A few years ago, I had a third-grade student who conquered any leveled reading inventory I slid across the table. I gave up after the seventh grade level because neither of us was learning anything from it. When I shared this with his parents, their reaction surprised me. "How can we slow him down? We've seen the books designed for readers that age and they're far too sophisticated. We don't want our eight-year-old reading about puberty and drug use." The position I found myself in was this: I was expected to move him from the seventh to the eighth grade reading level in order to demonstrate a year of growth during a year of school. My goal, data collection requirements notwithstanding, was to enrich, but not necessarily increase his present reading ability. Yet how could I measure this enrichment, must less report it?
Wider Readers
I recently gained some perspective on this issue during one of my only successful gardening experiences when I added coleus plants to my flower beds. For those who don't know, coleuses are vibrant pink and green-leaved plants that add striking beauty to an otherwise dull landscape. I nurtured them to encourage quick growth so they'd catch up to their botanical peers.
When stalks of flowers sprung from the middle and quickly doubled each plant's height, I couldn't resist the urge to brag to a friend. "You have to cut those flowers off," she said.
Cut them off? What could be more counterintuitive than inhibiting this obvious measure of success?
"They'll become more full and sprout new leaf growth if you do," she went on. "Otherwise, they'll be too tall and thin and may even topple over. Height isn't what you're aiming for with this plant."
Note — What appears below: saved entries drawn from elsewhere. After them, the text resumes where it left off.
Surrogate-model predictions:

When amorphous Si42Y40U18 oxide is calculated with ML-r²SCAN (remark: a learned potential made the glass), the estimated gap with tail states is 3.13 eV.
We ran ML-r²SCAN on the praseodymium indate(10-14) surface (R-3c, no. 167) (remark: 4f levels left out) and found that its ionization energy is 6.09 eV.
We ran ML-r²SCAN+rVV10 on the Ga2SiSe(100) surface (P-4m2, no. 115) and found that its ionization energy is 5.11 eV.
When non-crystalline S-Se-Si (34 at.% Se and 10 at.% Si, balance S) is calculated with ML-r²SCAN+rVV10 (remark: a learned potential made the glass), the density is 2.74 g/cm³.
When non-crystalline Si-Sc-O (cation ratio Si:Sc = 76:24) is calculated with ML-r²SCAN (remark: a learned potential made the glass), the static dielectric constant is 5.91.
When non-crystalline Y-S-Ti (39 at.% S and 22 at.% Ti, balance Y) is calculated with ML-r²SCAN+rVV10 (remark: a learned potential made the glass), the density is 4.52 g/cm³.
We ran ML-r²SCAN+rVV10 on amorphous Hf80Fe20 oxide (remark: a learned potential made the glass) and found that its Young's modulus is 140 GPa.
When Ti alloyed with Mo (T = 900 K) is calculated with ML-r²SCAN, the free energy of segregation to grain boundaries is -0.41 eV.
When the (10-11) surface of YNi3Sn2 (P-62m) is calculated with ML-r²SCAN, the surface energy is 1.32 J/m².
When non-crystalline Te-Ge-Sn (45 at.% Ge and 2 at.% Sn, balance Te) is calculated with ML-r²SCAN+rVV10 (remark: a learned potential made the glass), the density is 5.56 g/cm³.
When ZrTa3Fe3Co2B8 (P-4, no. 81) is calculated with ML-r²SCAN, the bulk modulus is 261 GPa.
When the Al0.8Nd0.2O0.91N0.39–Si interface is calculated with ML-r²SCAN with hybrid band edges (remark: a learned potential made the glass; this method failed a lab check; 4f levels left out), the electron barrier is 1.36 eV.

Estimates, from a fitted model

Table. ML-estimated heat of formation [eV/atom].
Nd5N3 (neodymium nitride): -1.3
Sm13Gd3O24 (samarium gadolinium oxide): -3.8
CaSnF4: -3.2
Sc5Fe3 intermetallic: -0.17
AgZnBr3: -0.9
EuSmO3 (europium samarium oxide) (Pnma): -3.6
Li4Sn3F10 (lithium tin fluoride): -2.7
PbAgIO: -0.72
Li3MoP3N8: -0.75
Pd4Yb5 intermetallic: -0.79
Cs6KCuHg3Cl15: -1.6
SrFe2In4S9 (strontium iron indium sulfide): -0.9
Ni17N18 (nickel nitride): 0.13
Tm3Fe5O12 (thulium iron oxide): -2.6
Sm8S7 (samarium sulfide): -2.2
Ce2WN3: -1.5
ScAu6: -0.35
LaFe2: 0.00
LaGaCu4 intermetallic: -0.27
Li2NiF4 (lithium nickel fluoride): -2.8
Se0.9S0.1: 0.01
TiPt2Mg: -0.8
Ge2SI2: -0.27
Fe0.23Cr1.77O3: -2.3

Al4Ca7Sr3 (P-3m1)
functional: ML-r2SCAN meta-GGA
minimum plasma energy ħω_p: 1.28 eV

Cs2BaInBi2 (Pmc21)
functional: ML-r2SCAN+rVV10
minimum plasma energy ħω_p: 0.44 eV

FeIn3Nb2 (R-3m)
functional: ML-r2SCAN meta-GGA
minimum plasma energy ħω_p: 1.89 eV

Hg3K5F12 (P-62m)
functional: ML-r2SCAN meta-GGA
minimum plasma energy ħω_p: 0.14 eV

CoZn2Mn2GdP2 (I4/mmm)
functional: ML-r2SCAN meta-GGA
minimum plasma energy ħω_p: 1.82 eV

Ni18Nb4Mg2Li (P312)
functional: ML-r2SCAN meta-GGA
minimum plasma energy ħω_p: 1.59 eV

Rh6HfAs4 (P-6m2)
functional: ML-r2SCAN meta-GGA
minimum plasma energy ħω_p: 2.39 eV

Sn3Ti4Sc2C3 (Amm2)
functional: ML-r2SCAN meta-GGA
minimum plasma energy ħω_p: 1.99 eV

Sr2GeFe3Al4 (P-4m2)
functional: ML-r2SCAN meta-GGA
minimum plasma energy ħω_p: 1.18 eV

Ca2BPt2W2C2 (P42/mmc)
functional: ML-r2SCAN meta-GGA
minimum plasma energy ħω_p: 2.20 eV

Pd4IrCuFeZn (Amm2)
functional: ML-r2SCAN meta-GGA
minimum plasma energy ħω_p: 3.03 eV

Sn2NiSm (P4/nmm)
functional: ML-r2SCAN meta-GGA
minimum plasma energy ħω_p: 3.19 eV

PdYMnO6 (P-31c)
functional: ML-r2SCAN meta-GGA
minimum plasma energy ħω_p: 0.97 eV

Pt2In8Ag3 (P2/m)
functional: ML-r2SCAN meta-GGA
minimum plasma energy ħω_p: 5.02 eV

SnScAs2 (I4/mmm)
functional: ML-r2SCAN meta-GGA
minimum plasma energy ħω_p: 4.22 eV

Al4AsSi (P4/mcc)
functional: ML-r2SCAN meta-GGA
minimum plasma energy ħω_p: 5.40 eV

Sr2Ge9Sb3Pd8 (R3m)
functional: ML-r2SCAN meta-GGA
minimum plasma energy ħω_p: 2.63 eV

AlSnMg (P4/nmm)
functional: ML-r2SCAN meta-GGA
minimum plasma energy ħω_p: 5.78 eV

Ru2Ca6ON6 (R-3)
functional: ML-r2SCAN meta-GGA
minimum plasma energy ħω_p: 0.41 eV

Ag9Ti2Zr (R-3m)
functional: ML-r2SCAN meta-GGA
minimum plasma energy ħω_p: 2.79 eV

Mg3Ru3Zn2Ta (P21/c)
functional: ML-r2SCAN meta-GGA
minimum plasma energy ħω_p: 2.48 eV

Sc3La2S6 (C2/m)
functional: ML-r2SCAN meta-GGA
minimum plasma energy ħω_p: 3.42 eV

Ni9Cu3Al3Mg (Pmm2)
functional: ML-r2SCAN meta-GGA
minimum plasma energy ħω_p: 3.26 eV

Pa4SnB3Pt8 (P1)
functional: ML-r2SCAN meta-GGA
minimum plasma energy ħω_p: 1.56 eV

Pd6La6Ca2Sr (P-42m)
functional: ML-r2SCAN meta-GGA
minimum plasma energy ħω_p: 2.17 eV

Ga5CuMg (P4/mmm)
functional: ML-r2SCAN meta-GGA
minimum plasma energy ħω_p: 7.92 eV

Ti3Mn2La3 (P-62m)
functional: ML-r2SCAN meta-GGA
minimum plasma energy ħω_p: 1.67 eV

Ir5Ge (C2/m)
functional: ML-r2SCAN meta-GGA
minimum plasma energy ħω_p: 3.44 eV

AuPd4Fe3 (Pmma)
functional: ML-r2SCAN meta-GGA
minimum plasma energy ħω_p: 4.64 eV

BiCa2Hf2SbN (I4mm)
functional: ML-r2SCAN+rVV10
minimum plasma energy ħω_p: 1.36 eV

Bi2Se (P21/m)
functional: ML-r2SCAN+rVV10
minimum plasma energy ħω_p: 0.66 eV

Pd2MnTe (P-6m2)
functional: ML-r2SCAN meta-GGA
minimum plasma energy ħω_p: 3.06 eV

Crystal  Symmetry  Case  Method  Remark  Result
Mg5Pt4Sn  P4/mmm  -  ML-r²SCAN  -  resistivity ρ at 300 K 8.2 μΩ·cm
amorphous (MgO)₀.₆₀₅(SiO₂)₀.₃₆₉(B₂O₃)₀.₀₂₆  -  -  ML-r²SCAN+rVV10  a learned potential made the glass  gravimetric density 2.81 g cm⁻³
In₂AlS₆  Cm  (010) surface, from the bulk band edges  ML-HSE06  -  ionisation energy 6.36 eV
Pt4Rh4PdSb3  P-43m  -  ML-r²SCAN  -  bulk elastic modulus 199 GPa
Sc3Zr4In  Amm2  -  ML-r²SCAN  -  ħω_p 2.30 eV
Al₀.₈₇₅Ga₀.₁₂₅Sb–In₀.₇₅Ga₀.₂₅As heterointerface, (110) orientation, at the in-plane lattice constant of InP  -  -  ML-HSE06 with spin–orbit coupling  this method failed a lab check  ΔE_v (Al₀.₈₇₅Ga₀.₁₂₅Sb relative to In₀.₇₅Ga₀.₂₅As) 0.47 eV
Fe₉Ga₂Ac₆Si₁₈  P-1  (001) surface  ML-r²SCAN  -  work function Φ 3.68 eV
TmAgS2  Pnma  -  ML-r²SCAN  -  electron effective mass 0.76 m_e
Li4Mg2SiTe2  P-3m1  F on Te's site  ML-DD-RSH-CAM  further charges may be stable  (0/−) thermodynamic transition level above the valence band edge 1.60 eV
Ga₃CaON₃  P1  nitrogen-site vacancy (V_N)  ML-DD-RSH-CAM  further charges may be stable  (+/0) thermodynamic transition level above the valence band edge 3.33 eV
Cs₂Te  Pnma  -  ML-r²SCAN+rVV10  without LO-TO splitting  highest phonon wavenumber at q = 0 (without LO–TO splitting) 107 cm⁻¹
Ba₀.₅Pb₀.₅Hf₀.₇₅Ge₀.₂₅O₃–SrZr₀.₅Sn₀.₅O₃ heterointerface, (001) orientation, at the in-plane lattice constant of SrTiO₃  -  -  an ML model of a dielectric-dependent hybrid with spin–orbit coupling  this method failed a lab check  ΔE_c (SrZr₀.₅Sn₀.₅O₃ relative to Ba₀.₅Pb₀.₅Hf₀.₇₅Ge₀.₂₅O₃) 1.68 eV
# Predictions of a model fitted to DFT for materials that may not exist (not first-principles results)

IrSn2 on AlGaN2(000-1); ML-r²SCAN with HSE06 band edges (remark: this method failed a lab check); ΦBn 2.6 eV
amorphous La0.46W0.42Te0.07Zr0.05O2.19; ML-r²SCAN+rVV10 (remark: a learned potential made the glass); per-atom formation energy -2.9 eV atom⁻¹
PrMoO4 in P3m1; ML-r²SCAN+U; ΔHf -2.8 eV atom⁻¹
rhombohedral ZnP2N4 in No. 148; ML-DFT (r2SCAN); ε(0) 9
* barium yttrium oxide (BaY₂O₄) (space group Pnma), lanthanum at the barium position (La_Ba), at the chemical potential limit most favorable to the defect: ML-r2SCAN with HSE06 band edges (remark: further charges may be stable) formation energy with Fermi level in mid gap -1.51 eV
* YCuTe2 (space group P-3m1), at 300 K: ML-DFT (r2SCAN) isotopically pure lattice thermal conductivity 2.54 W/(m K)
* (104) Ca₂As₁₂N₂O₁₀F₃ surface (space group P4/mmm): ML-RPBE adsorption energy of O by RPBE 0.99 eV
* Ag₃PtIn₂Sn₂Se₈ (space group P4̄): ML-r2SCAN+rVV10 estimated band gap 0.00 eV
* hafnium diboride (HfB₂) (space group P6/mmm), boron interstitial migration, path: the easiest: ML-r2SCAN on a learned potential's paths migration barrier 0.47 eV
* Ba₂₄Zr₅MoO₃₆ (space group P3̄), zirconium vacancy diffusion, ion charge: 3, path: the easiest: ML-HSE06 on a learned potential's paths migration barrier 2.79 eV
* Sn2TeSe (space group Pm): ML-r2SCAN+rVV10 mean linear thermal expansion at 300 K 13.4 ppm/K
* RbInO₂ (space group R3̄m): ML-DFT (r2SCAN) static dielectric constant 10.8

# Estimates from a network trained on simulations for possibly hypothetical materials (not calculations)

Crystal & Space group & Case & Method & Remark & Result \\
\hline
Ga(010) on a SrO-terminated SrTiO3(001) substrate & - & - & ML-r2SCAN+rVV10 & this method failed a lab check & work of separation 0.83 J/m² \\
CrON & C2/m & - & ML-r²SCAN & - & mean electron effective mass 2.9 m_e \\
cubic Hf7 N9 Nb2 & Fm-3m & (210) surface & ML-r²SCAN & - & surface energy 2.11 J/m2 \\
rhombohedral As2 Fr2 Mg1 Rb2 & R-3m & - & ML-r2SCAN+rVV10 & without LO-TO splitting & highest zone-center phonon frequency 340 cm-1 \\
film of RhSi(110) on hexagonal CdS(11-20) & - & - & ML-r2SCAN+rVV10 with HSE06 band edges & this method failed a lab check & electron barrier 0.24 eV \\
cubic Hf3 Mn3 Ni14 & I-43m & (100) surface & ML-r²SCAN & - & work function 4.40 eV \\
orthorhombic B1 Ga1 S4 Sr1 & Pnma & - & ML-r²SCAN & - & electronic permittivity 4.53 \\
TiRu(110) on Ca2Si(001), lattice match 4 & - & - & ML-r2SCAN+rVV10 & this method failed a lab check & work of separation 2.24 J/m² \\
orthorhombic Ga1 Mg1 O4 Rh1 & Imma & - & ML-r²SCAN & - & electronic permittivity 4.77 \\
rhombohedral Cl4 Nb1 Te5 & R-3m & - & ML-r²SCAN & - & formation energy -0.68 eV/atom \\
La2Te4S11 & P4/mcc & at 300 K & ML-r²SCAN & - & isotopically pure lattice thermal conductivity 0.94 W/(m K) \\
Y9Sc3S2O & Pm-3m & - & ML-r²SCAN & - & phonon-limited resistivity at 300 K 135 μΩ cm \\
monoclinic Ca2 Mg1 N2 & P21/c & (10-3) surface & ML-r²SCAN & - & ionization energy 2.81 eV \\
GaZr on amorphous Al2O3 with 2 O/nm² between them & - & - & ML-r²SCAN & a learned potential made the glass; this method failed a lab check & effective work function 3.94 eV \\
glassy Sn54Bi24Se22 & - & - & ML-r2SCAN with HSE06's shift & a learned potential made the glass; this method failed a lab check & estimated Tauc gap 0.34 eV \\
I4/mmm TaNi2(001) on I4/mmm WSi2(101) & - & - & ML-r2SCAN+rVV10 & this method failed a lab check & work of separation 4.33 J/m² \\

Compound, Symmetry, Case, Method, Result
Be3Hf2Si2Te11, P21, temperature: 300, ML-r2SCAN+rVV10, "κL (avg., isotopically pure, 300 K, r2SCAN-BTE) 3.10 W/m·K"
C9H20Cl2N2I5Pt, P-1, -, ML-r2SCAN+rVV10, average electron effective mass 2.68 m_e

Estimates, from a fitted model

For each compound: ML-estimated static dielectric constant; ML-estimated E_g [eV]; ML-estimated modulus of compression [GPa]; ML-estimated atomic volume [Å³]
La0.15InBi0.85O3 [Pnma] 46.3 2.84 137 13.92
YScS3 20.6 2.16 78 21.3
NaH2IO [Pm-3m] 6.8 4.68 16.8 18.58
FeLaCaO4 27.0 2.48 137 13.04
Mg3PdO8Al2 9.2 2.82 166 9.97
Ni3ZrO5 13.1 3.29 187 10.27
MnCr2Se4 12.5 1.13 71 21.0
K2SrTiO4 10.3 4.60 55 17.11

As I begrudgingly trimmed the flower stalks, I realized that my students are not unlike coleus plants. They can show impressive growth in a short amount of time. After all, they read fast. They retell accurately. They answer questions correctly. And they get better at it all the time. But continuing to measure and teach to these expectations alone only makes the students "taller" readers. I want them think more deeply, make connections to content area learning, apply reading skills to research projects, and expand knowledge by exploring various genres. I want them to be "wider" readers and grow new leaves.
Alternative Assessments
An example of a fluency performance task I've used is reading aloud. I ask students to practice a poem or favorite excerpt from a book to share with the class. Using a rubric to score the presentation, I evaluate expression that matches the content or author's voice rather than the student's rate or even accuracy. And as an alternative to traditional comprehension assessment, I use clear criteria to track and measure the quality of student responses in book club or shared inquiry discussions. I look for active listening, complexity of ideas, and contributions that build on the ideas of others.
Any checklist of indicators of gifted children includes points like advanced vocabulary, large storehouse of information and elaborate thinking. But if a gifted child can't share that thinking with others, there's no expansion. These students are our future politicians, professionals and creative problem-solvers; they need to have strong communication skills so they can get their ideas across to an audience. Students self-assessing their own speaking and listening can be part of evaluation. When they internalize specific criteria, they can raise the ceiling of expectations for themselves. While reading aloud, tracking student listening and responses and using students' self-evaluation information aren't the only assessments I use, they demonstrate alternative ways to measure fluency and comprehension in a way that challenges the highly capable learner.
There is much work to be done in meaningful assessment of our gifted readers. They deserve the chance to demonstrate growth and achievement in ways that match their learning needs. We need to expand our assessment practices and beliefs about growth indicators. Not all gifted readers are in specialized programs, so exploration of this topic potentially benefits all reading teachers. In fact, the outcomes may extend beyond the gifted classroom and have indications for general education as we consider more purposeful measurement of success. Our advanced readers may not be meeting their own potential even when their performance far outweighs peers. Rigorous and comprehensive assessment is necessary to challenge both students and teachers to meet high expectations. Help us grow, too.